Oh, but it gets better….  In the figure above — at least in a Euclidean world — when you rotate two triangles, the angles and lengths remain the same.  In other words, the triangles are congruent.  It may seem obvious, since clearly the two triangles look the same.

What happens when we “rotate” triangle OPQ in a taxicab world?  I put “rotate” in quotes since we haven’t looked at whether or not the Euclidean idea of “angle” has a companion in the taxicab world.

If you do the calculations, you’ll see that OP’Q’ is in fact a 21/5 – 5 – 28/5 triangle!  Moreover, even though OQ was the longest side of triangle OPQ, OQ’ is not the longest side of triangle OP’Q’!  The longest side is actually OP’.

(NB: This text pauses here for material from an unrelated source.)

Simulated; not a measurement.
{"formula": "Ir2Te3", "space_group": "R-3c", "property": "electric field gradients and quadrupole couplings", "method": {"name": "r²SCAN", "program": "our DFT code", "known_error": "In our tests on 74 crystals, 83 quadrupole couplings of various elements lay typically 10% from the measured ones, and within 25% four times in five, though small ones can be far off."}, "notes": ["The gradients are for atoms at rest. Vzz is the tensor's principal value of largest size. A coupling is the size of eQVzz/h, for the isotope's tabulated quadrupole moment Q (Stone, IAEA, INDC(NDS)-0833, 2021). The gradients are calculated with harder PAW data than usual, which can change the gradients at elements other than Ir by about a tenth.", "Spin–orbit coupling is left out, which can move the gradients at and beside Ir and Te. In our tests it moved some heavy elements' by next to nothing, and Bi's in Bi₂Se₃ by over half.", "The gradient at Ir is less sure than the known error says. In our repeats of gradients over 0.3 × 10²¹ V/m² that passed our other checks, our DFT code's and VASP's sizes differed by over a quarter at 17 of 48 sites of Ni and 12 of 44 of Ir, against 4% of all others."], "caution": "Some of these results are doubtful; see the notes after them.", "values": {"sites": {"Te": {"Vzz_1e21_V_per_m2": -14.5, "asymmetry": 0.32}}}, "structure": {"cell": {"a": 6.757, "c": 17.682}, "sites": [["Ir", "12c", 0, 0, 0.1478], ["Te", "18e", 0.2965, 0, 0.25]], "relaxed_in": "r²SCAN", "starting_structure": "a calculated one from the Open Quantum Materials Database"}, "ground_state": {"method": "r²SCAN", "program": "our DFT code", "energy_above_hull_meV_per_atom": 55, "magnetic_order": "none"}, "notes_on_the_results": {"notes": ["By Löwdin's projections, Ir's d orbitals hold 8.14 electrons, and dxy + dx²−y² − (dxz + dyz)/2 − dz² is +0.01, with z along the axis of Vzz. These counts move charge from anions to cations, so they compare only between sites with like neighbours, and to about 0.03 electron. A positive imbalance makes Vzz more positive, but uneven p orbitals, which aren't counted, often outweigh it.", "At Te, a coarser mesh of k-points may change the gradient by up to a quarter, or by 0.04 × 10²¹ V/m² where it is small.", "The remaining notes are on the crystal's structure and ground state.", "Another structure of this formula, one built by analogy with a form of Ir₂S₃, in space group Pbcn, lies 7 meV per atom below the crystal.", "The ground state's bands, in r²SCAN, touch or overlap only slightly, and that functional can close a real gap.", "Spin–orbit coupling takes the ground state's density of states at the Fermi level from 0.05 to 0.08 per eV per atom."]}, "run_times": {"this_property": ["Our DFT code, r²SCAN single point with electric field gradients, 2 runs (10 atoms, 800 eV cutoff): 59 s (1,024 k-points) and 2.1 min (12×12×12 k-mesh) on 16 vCPUs (Intel Xeon).", "Our DFT code, r²SCAN single point (10 atoms, 432 k-points): 54 s on 4 vCPUs (Intel Xeon).", "Together these used 53 vCPU-minutes."]}}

What’s going on here?  We are so used to being able to draw a triangle on a piece of paper — and certainly, if we turn our piece of paper, the lengths of the sides of the triangle don’t change!  The triangle stays exactly the same — this is the notion of congruence.  But when you change the distance function to $d_T,$ the geometry changes.  In a very fundamental way, as you see.

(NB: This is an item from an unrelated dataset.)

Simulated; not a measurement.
{"formula": "K4AgF5", "space_group": "I4/m", "property": "electric field gradients and quadrupole couplings", "method": {"name": "r²SCAN", "program": "dft", "known_error": "In our tests on 74 crystals, 83 quadrupole couplings of various elements lay typically 10% from the measured ones, and within 25% four times in five, though small ones can be far off."}, "notes": ["The gradients are for atoms at rest. Vzz is the tensor's principal value of largest size. A coupling is the size of eQVzz/h, for the isotope's tabulated quadrupole moment Q (Stone, IAEA, INDC(NDS)-0833, 2021). A site's number counts its element's sites in the structure's order.", "The remaining notes are on the crystal's structure and ground state.", "r²SCAN puts Cu's and Ag's filled d levels too high, so such a compound's gap is typically 1 to 2 eV too narrow, and can close."], "caution": "Some of these results are doubtful; see the notes after them.", "structure": {"cell": {"a": 8.242, "c": 5.258}, "sites": [["K", "8h", 0.2037, 0.4009, 0], ["Ag", "2a", 0, 0, 0], ["F", "2b", 0, 0, 0.5], ["F", "8h", 0.0931, 0.7122, 0]], "relaxed_in": "r²SCAN", "starting_structure": "a calculated one from the Alexandria database"}, "values": {"sites": {"K": {"Vzz_1e21_V_per_m2": 1.03, "asymmetry": 0.81, "Vzz_axis": "at right angles to c", "isotope": "39K", "quadrupole_coupling_size_MHz": 1.51, "highest_NQR_line_MHz": 0.833}, "Ag": {"Vzz_1e21_V_per_m2": 3.84, "asymmetry": 0.0}, "F1": {"Vzz_1e21_V_per_m2": 4.83, "asymmetry": 0.0}, "F2": {"Vzz_1e21_V_per_m2": 3.34, "asymmetry": 0.03}}}, "ground_state": {"method": "r²SCAN", "program": "dft", "energy_above_hull_meV_per_atom": 19, "magnetic_order": "none"}, "notes_on_the_results": {"notes": ["Where the asymmetry is near 1, Vzz's sign and axis say little."]}, "run_times": {"this_property": ["r²SCAN single point with electric field gradients (10 atoms, 256 k-points): 7 s on 4 vCPUs (AMD EPYC)."]}}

Essentially, we need to give up the idea of “angle” in taxicab geometry.  That might sound odd — how can you have geometry without angles?  As it turns out, there are lots of ways to do this.  We’ll be looking at this idea more as this thread continues.

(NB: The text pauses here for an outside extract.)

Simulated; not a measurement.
{"formula": "AgAu3Al", "space_group": "P2_1/c", "property": "Bader charges", "method": {"name": "r²SCAN, with Bader's analysis of the density", "program": "our DFT code", "known_error": "In our tests on over 100 crystals, our DFT code's and VASP's mean charges of an element differed by 0.01 e in the median, and by about 0.3 e at most, in perchlorates, where our DFT code's match a calculation with all the electrons."}, "notes": ["Sites are numbered by element in the order of the structure's list, and are given only where an element's atoms differ by 0.05 e or more.", "A Bader charge is not an oxidation state: in a salt it's usually smaller, and in an alloy it also counts how the atoms share the space.", "Our own script averages the atoms' charges, and gives any maximum of the density on a bond between two like atoms of a non-metal or metalloid to those atoms.", "Electrons between the atoms, as in an electride, count as an atom's unless the density has a maximum there.", "The values leave out spin–orbit coupling."], "structure": {"cell": {"a": 7.216, "b": 6.556, "c": 8.02, "beta": 110.16}, "sites": [["Ag", "4e", 0.2148, 0.0211, 0.2307], ["Au", "4e", 0.0657, 0.694, 0.9851], ["Au", "4e", 0.2024, 0.051, 0.8625], ["Au", "4e", 0.3807, 0.1057, 0.6041], ["Al", "4e", 0.4349, 0.708, 0.5722]], "relaxed_in": "r²SCAN", "starting_structure": "a calculated one from the Alexandria database"}, "values": {"mean_charges_e": {"Ag": 0.17, "Au": -0.71, "Al": 1.97}, "charges_of_unlike_sites_e": {"Au1": -0.44, "Au2": -0.68, "Au3": -1.03}, "mean_basin_volumes_Å3": {"Ag": 16.7, "Au": 21.9, "Al": 6.6}}, "ground_state": {"method": "r²SCAN", "program": "our DFT code", "energy_above_hull_meV_per_atom": 52, "magnetic_order": "none"}, "run_times": {"this_property": ["Our DFT code, r²SCAN single point with Bader charges (20 atoms, 256 k-points): 70 s on 16 vCPUs (Intel Xeon)."]}}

And although there are differences, there are certainly things in common — such as the fact that there is a triangle inequality in both geometries.  Is this just coincidence?  Mathematically, a distance function is one which satisfies, for points X, Y, and Z:

1.  $d(X,Y) \ge 0, {\rm \ with\ equality\ only\ when\ } X=Y,$

2.  $d(X,Y)=d(Y,X), {\rm\ and}$

3.  $d(X,Z)\le d(X,Y)+d(Y,Z).$

Now we’ve already encountered properties 2 and 3 so far, and property 1 simply says that two differents points have to be separated by some positive distance.

The concept of a distance function evolved over time — whenever it made sense to talk about distance, it seemed these properties were always in play.  And in fact, the distance functions in both Euclidean and taxicab geometry have these three propertes.

So different distance functions produce different geometries.  Perhaps the hardest thing about encountering new geometries is putting aside ideas from Euclidean geometry — “forgetting” all about angles, for example, while we’re in a taxicab world.  Hopefully, as you learn about more and more non-Euclidean geometries, it will become easier and easier to navigate this Universe of diverse geometrical worlds….

## Imagifractalous! 3: Fractal Binary Trees

I’ve taken a break from Koch-like curves and p-adic sequences for an arboreal interlude….  Yes, there’s a story about why — I needed to work with Nick on a paper he was writing for Bridges — but that story isn’t quite finished yet.  When it is, I’ll tell it.  But for now, I thought I’d share some of the fascinating images we created along the way.

Let’s start with a few examples of simple binary trees.  If you want to see more, just do a quick online search — there are lots of fractal trees out there on the web!  The construction is pretty straightforward.  Start by drawing a vertical trunk of length 1.  Then, move left and right some specified angle, and draw a branch of some length r < 1.  Recursively repeat from where you left off, always adding two more smaller branches at the tip of each branch you’ve already drawn.

If you look at these two examples for a moment, you’ll get the idea.  Here, the angle used is 40 degrees, and the ratio is 5/8.  On the left, there are 5 iterations of the recursive drawing, and there are 6 iterations on the right.

Here’s another example with a lot more interaction among the branches.

This type of fractal binary tree has been studied quite a bit.  There is a well-known paper by Mandelbrot and Frame which discusses these trees, but it’s not available without paying for it.  So here is a paper by Pons which addresses the same issues, but is available online.  It’s an interesting read, but be forewarned that there’s a lot of mathematics in it!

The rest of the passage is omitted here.